TASK TO COMPLETE
Nothing below is to be printed except the lines between the line holding "energy 5.43 eV |" and the line holding "10.9 Å³ per atom |", inclusive, each exactly as it appears.

SUPPLIED DATA
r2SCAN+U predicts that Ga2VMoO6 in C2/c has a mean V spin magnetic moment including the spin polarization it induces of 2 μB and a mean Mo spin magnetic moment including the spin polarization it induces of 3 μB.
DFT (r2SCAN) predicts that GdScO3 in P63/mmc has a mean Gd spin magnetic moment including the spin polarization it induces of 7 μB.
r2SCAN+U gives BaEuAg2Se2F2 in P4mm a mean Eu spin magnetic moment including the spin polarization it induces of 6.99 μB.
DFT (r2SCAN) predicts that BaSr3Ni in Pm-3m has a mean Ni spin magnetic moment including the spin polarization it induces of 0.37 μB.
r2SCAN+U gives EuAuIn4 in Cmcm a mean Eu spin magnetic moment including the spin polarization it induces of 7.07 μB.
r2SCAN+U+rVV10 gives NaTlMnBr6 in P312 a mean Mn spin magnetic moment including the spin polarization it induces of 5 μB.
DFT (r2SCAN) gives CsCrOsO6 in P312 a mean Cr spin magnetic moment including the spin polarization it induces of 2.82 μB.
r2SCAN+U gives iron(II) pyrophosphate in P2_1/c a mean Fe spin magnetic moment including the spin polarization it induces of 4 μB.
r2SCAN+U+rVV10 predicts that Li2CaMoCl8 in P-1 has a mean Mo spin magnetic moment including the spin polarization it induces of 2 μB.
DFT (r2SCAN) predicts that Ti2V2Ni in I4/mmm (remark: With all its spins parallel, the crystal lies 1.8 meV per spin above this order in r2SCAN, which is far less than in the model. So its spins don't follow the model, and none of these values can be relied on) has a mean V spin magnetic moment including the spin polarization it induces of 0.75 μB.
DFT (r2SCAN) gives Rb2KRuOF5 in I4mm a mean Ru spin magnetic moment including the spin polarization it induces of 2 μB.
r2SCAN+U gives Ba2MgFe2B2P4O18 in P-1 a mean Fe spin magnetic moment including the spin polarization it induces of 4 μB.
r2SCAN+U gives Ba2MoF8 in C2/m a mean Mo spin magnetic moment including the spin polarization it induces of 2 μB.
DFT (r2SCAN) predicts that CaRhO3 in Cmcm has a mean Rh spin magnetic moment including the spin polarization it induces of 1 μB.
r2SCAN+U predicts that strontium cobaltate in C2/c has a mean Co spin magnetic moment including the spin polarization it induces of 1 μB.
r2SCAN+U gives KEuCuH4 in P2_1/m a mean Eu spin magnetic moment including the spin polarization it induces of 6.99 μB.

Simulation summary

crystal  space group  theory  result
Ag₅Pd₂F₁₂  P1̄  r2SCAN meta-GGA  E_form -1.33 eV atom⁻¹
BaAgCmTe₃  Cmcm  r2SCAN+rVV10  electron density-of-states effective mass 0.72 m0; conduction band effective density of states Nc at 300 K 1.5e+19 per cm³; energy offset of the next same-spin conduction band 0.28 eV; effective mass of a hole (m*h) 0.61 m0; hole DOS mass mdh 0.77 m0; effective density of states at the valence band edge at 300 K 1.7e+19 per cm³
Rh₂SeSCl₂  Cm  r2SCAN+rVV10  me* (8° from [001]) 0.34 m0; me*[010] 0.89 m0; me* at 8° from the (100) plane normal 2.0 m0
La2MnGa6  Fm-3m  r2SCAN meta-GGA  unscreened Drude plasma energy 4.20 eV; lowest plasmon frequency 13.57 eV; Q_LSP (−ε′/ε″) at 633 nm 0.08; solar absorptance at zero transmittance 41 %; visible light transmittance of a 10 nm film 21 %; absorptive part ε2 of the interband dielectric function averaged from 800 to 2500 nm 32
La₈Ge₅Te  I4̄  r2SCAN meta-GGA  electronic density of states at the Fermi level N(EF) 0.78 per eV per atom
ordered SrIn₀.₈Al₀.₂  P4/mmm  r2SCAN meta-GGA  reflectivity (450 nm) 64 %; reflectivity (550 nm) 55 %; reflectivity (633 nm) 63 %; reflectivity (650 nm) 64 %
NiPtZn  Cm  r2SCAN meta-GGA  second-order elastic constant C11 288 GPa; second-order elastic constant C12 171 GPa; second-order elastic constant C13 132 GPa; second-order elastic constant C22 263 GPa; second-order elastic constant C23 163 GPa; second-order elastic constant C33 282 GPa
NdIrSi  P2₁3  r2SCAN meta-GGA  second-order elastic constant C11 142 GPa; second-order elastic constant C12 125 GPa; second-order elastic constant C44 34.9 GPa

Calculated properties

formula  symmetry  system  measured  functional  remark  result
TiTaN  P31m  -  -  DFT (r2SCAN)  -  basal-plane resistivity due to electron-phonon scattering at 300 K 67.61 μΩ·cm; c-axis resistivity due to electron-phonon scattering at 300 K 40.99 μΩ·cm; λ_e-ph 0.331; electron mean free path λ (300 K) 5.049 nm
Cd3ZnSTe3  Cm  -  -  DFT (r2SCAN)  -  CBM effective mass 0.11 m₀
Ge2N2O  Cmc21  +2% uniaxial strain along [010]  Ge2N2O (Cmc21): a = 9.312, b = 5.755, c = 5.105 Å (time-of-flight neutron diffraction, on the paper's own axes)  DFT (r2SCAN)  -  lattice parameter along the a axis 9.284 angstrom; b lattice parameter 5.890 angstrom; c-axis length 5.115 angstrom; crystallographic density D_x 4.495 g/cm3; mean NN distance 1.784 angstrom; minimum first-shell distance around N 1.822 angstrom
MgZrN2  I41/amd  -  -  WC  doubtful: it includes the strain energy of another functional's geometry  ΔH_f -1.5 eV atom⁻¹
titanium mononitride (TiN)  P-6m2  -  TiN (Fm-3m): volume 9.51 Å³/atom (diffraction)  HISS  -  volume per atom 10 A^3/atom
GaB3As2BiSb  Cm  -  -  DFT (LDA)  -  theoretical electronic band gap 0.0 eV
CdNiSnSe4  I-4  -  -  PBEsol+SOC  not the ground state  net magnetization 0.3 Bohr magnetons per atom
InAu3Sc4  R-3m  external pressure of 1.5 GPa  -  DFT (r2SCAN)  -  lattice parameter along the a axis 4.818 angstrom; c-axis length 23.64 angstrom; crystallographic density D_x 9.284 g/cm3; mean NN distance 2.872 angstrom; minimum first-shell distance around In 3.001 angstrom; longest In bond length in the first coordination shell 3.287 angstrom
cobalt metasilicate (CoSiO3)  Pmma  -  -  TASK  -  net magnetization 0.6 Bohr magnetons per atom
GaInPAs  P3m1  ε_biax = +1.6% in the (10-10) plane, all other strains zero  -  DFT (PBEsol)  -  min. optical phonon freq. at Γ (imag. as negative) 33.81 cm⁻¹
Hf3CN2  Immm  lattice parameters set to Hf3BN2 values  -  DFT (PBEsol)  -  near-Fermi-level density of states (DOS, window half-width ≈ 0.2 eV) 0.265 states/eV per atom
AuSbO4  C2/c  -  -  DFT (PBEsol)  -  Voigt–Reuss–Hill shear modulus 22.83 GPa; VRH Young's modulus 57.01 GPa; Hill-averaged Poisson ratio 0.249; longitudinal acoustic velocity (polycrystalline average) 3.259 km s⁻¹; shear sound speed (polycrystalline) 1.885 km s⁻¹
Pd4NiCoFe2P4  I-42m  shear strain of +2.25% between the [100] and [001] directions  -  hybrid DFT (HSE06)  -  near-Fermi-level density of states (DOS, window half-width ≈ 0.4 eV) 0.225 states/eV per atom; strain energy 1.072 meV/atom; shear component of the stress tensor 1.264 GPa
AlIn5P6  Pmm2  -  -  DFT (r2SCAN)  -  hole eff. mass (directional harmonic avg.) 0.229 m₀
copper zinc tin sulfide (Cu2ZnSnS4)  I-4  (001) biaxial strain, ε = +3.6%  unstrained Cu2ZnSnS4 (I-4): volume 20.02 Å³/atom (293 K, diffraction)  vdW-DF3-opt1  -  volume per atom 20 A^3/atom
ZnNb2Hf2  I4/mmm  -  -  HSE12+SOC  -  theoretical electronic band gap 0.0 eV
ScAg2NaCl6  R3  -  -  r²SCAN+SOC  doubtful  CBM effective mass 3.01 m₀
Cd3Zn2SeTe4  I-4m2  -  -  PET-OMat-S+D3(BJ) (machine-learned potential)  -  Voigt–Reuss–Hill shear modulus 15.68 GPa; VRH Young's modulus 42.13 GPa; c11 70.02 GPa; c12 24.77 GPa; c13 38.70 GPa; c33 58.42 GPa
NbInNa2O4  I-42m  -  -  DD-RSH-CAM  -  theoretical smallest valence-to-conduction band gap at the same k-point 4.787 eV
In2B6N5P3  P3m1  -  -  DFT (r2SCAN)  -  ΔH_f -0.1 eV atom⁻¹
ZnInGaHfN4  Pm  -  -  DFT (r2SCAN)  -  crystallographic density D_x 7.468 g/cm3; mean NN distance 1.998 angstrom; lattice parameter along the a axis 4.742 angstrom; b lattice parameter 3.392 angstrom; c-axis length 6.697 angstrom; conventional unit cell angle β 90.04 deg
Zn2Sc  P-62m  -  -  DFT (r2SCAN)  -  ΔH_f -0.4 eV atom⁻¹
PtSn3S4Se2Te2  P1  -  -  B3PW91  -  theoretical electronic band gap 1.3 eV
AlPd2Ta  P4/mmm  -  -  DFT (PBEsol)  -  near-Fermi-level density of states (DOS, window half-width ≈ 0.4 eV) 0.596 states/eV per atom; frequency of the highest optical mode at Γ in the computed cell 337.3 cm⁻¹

* * *

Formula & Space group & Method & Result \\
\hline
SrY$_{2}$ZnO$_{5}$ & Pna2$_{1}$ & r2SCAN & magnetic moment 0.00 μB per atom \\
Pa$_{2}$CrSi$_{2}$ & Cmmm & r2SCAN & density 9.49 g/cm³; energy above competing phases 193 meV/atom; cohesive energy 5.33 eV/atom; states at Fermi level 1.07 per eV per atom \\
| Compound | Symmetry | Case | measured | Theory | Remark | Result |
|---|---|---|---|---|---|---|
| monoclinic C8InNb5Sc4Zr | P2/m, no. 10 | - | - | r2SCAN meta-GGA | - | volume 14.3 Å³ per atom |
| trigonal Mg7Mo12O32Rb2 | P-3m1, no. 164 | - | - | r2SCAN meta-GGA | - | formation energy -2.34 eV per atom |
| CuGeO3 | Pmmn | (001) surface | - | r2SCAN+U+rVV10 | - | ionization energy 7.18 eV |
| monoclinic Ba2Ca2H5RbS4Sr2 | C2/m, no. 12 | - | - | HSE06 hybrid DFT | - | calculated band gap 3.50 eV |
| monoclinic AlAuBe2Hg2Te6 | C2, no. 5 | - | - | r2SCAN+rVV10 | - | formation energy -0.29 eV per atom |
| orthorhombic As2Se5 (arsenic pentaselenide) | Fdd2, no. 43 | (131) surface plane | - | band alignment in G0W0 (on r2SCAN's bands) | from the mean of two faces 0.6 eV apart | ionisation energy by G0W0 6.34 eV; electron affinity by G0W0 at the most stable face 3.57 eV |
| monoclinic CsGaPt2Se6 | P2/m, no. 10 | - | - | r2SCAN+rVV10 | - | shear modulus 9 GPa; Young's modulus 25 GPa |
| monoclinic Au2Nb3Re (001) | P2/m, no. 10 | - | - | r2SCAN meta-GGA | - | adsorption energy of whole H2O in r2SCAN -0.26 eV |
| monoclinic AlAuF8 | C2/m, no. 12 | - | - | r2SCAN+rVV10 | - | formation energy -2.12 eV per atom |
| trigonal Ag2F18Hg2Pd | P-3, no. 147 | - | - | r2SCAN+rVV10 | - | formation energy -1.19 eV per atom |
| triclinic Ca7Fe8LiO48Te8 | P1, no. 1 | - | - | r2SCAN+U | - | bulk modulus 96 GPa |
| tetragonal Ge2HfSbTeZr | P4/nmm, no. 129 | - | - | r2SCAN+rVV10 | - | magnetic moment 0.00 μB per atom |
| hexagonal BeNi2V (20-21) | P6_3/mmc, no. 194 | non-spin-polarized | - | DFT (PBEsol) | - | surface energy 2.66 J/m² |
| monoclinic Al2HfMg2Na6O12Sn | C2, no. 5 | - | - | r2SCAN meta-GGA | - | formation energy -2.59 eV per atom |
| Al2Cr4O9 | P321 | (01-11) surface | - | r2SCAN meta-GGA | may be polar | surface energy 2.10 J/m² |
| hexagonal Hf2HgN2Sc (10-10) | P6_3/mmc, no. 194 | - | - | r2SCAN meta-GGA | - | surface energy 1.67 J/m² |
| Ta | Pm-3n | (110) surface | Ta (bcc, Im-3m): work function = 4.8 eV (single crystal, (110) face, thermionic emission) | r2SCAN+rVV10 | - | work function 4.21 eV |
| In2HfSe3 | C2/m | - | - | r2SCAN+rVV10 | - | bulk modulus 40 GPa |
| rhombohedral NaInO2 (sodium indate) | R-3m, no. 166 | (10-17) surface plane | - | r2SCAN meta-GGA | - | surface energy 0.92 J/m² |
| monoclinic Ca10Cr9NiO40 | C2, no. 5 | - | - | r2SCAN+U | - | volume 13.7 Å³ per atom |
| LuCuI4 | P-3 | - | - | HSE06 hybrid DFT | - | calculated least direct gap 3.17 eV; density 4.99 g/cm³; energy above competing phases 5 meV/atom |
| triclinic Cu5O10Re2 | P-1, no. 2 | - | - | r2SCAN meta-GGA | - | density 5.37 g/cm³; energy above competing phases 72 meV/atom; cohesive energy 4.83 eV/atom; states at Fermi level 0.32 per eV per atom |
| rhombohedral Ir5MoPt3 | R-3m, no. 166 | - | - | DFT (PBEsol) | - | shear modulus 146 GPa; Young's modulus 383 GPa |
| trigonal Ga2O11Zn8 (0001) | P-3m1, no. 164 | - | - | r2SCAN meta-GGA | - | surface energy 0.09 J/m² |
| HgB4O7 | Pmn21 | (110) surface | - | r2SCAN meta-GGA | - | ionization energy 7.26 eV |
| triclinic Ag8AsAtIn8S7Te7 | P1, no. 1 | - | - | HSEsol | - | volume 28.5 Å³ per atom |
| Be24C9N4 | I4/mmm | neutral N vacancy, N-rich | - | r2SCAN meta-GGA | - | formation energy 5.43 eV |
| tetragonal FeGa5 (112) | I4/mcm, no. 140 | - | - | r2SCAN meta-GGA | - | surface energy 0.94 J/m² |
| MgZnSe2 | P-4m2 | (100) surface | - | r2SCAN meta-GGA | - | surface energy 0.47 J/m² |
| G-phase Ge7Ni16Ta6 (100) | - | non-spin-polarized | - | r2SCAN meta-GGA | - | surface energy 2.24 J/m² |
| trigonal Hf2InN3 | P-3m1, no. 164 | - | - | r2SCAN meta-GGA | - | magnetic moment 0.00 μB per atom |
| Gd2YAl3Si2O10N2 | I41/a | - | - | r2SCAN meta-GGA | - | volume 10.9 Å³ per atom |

TASK OUTPUT
| Be24C9N4 | I4/mmm | neutral N vacancy, N-rich | - | r2SCAN meta-GGA | - | formation energy 5.43 eV |
| tetragonal FeGa5 (112) | I4/mcm, no. 140 | - | - | r2SCAN meta-GGA | - | surface energy 0.94 J/m² |
| MgZnSe2 | P-4m2 | (100) surface | - | r2SCAN meta-GGA | - | surface energy 0.47 J/m² |
| G-phase Ge7Ni16Ta6 (100) | - | non-spin-polarized | - | r2SCAN meta-GGA | - | surface energy 2.24 J/m² |
| trigonal Hf2InN3 | P-3m1, no. 164 | - | - | r2SCAN meta-GGA | - | magnetic moment 0.00 μB per atom |
| Gd2YAl3Si2O10N2 | I41/a | - | - | r2SCAN meta-GGA | - | volume 10.9 Å³ per atom |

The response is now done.